We have 62 1/2 million people at work. Businessmen, farmers, laborers, white-collar people, all have better incomes and more of the good things of life than ever before in the history of the world. 

There hasn’t been a failure of an insured bank in nearly 9 years. No depositor has lost a cent in that period. 

And the income of our people has been fairly distributed, perhaps more so than at any other time in recent history. 

We have made progress in spreading the blessings of American life to all of our people. There has been a tremendous awakening of the American conscience on the great issues of civil rights–equal economic opportunities, equal rights of citizenship, and equal educational opportunities for all our people, whatever their race or religion or status of birth. 

So, as I empty the drawers of this desk, and as Mrs. Truman and I leave the White House, we have no regret. We feel we have done our best in the public service. I hope and believe we have contributed to the welfare of this Nation and to the peace of the world. 

When Franklin Roosevelt died, I felt there must be a million men better qualified than I, to take up the Presidential task. But the work was mine to do, and I had to do it.
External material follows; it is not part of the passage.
{"formula": "α-cristobalite SiO2(101) with 4.9 single silanols per nm²", "case": "band of the antisymmetric N-C stretch of CH3 bonded to N (mixed with the rock of CH3 bonded to N; skeletal bend at Si bonded to C, two N and O; the lower in wavenumber of 2 such; one mode per cell) at the reacting site after the step O-H* + SiMe2(NMe2)2 → O-SiMe(NMe2)2* + CH4, 1.6 nm² cell", "xc": "rev-vdW-DF2", "remark": "such values missed their lab check in r2SCAN+rVV10; the product may have lower forms", "harmonic wavenumber [cm-1]": 1127}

And I have tried to give it everything that was in me. 

Through all of it, through all the years that I have worked here in this room, I have been well aware I did not really work alone-that you were working with me. 

No President could ever hope to lead our country, or to sustain the burdens of this office, save as the people helped with their support. I have had that help–you have given me that support–on all our great essential undertakings to build the free world’s strength and keep the peace. 

Those are the big things. Those are the things we have done together. 

For that I shall be grateful, always. 

And now, the time has come for me to say good night–and God bless you all. 

As Truman also said: The only new thing in this world is the history you don’t know.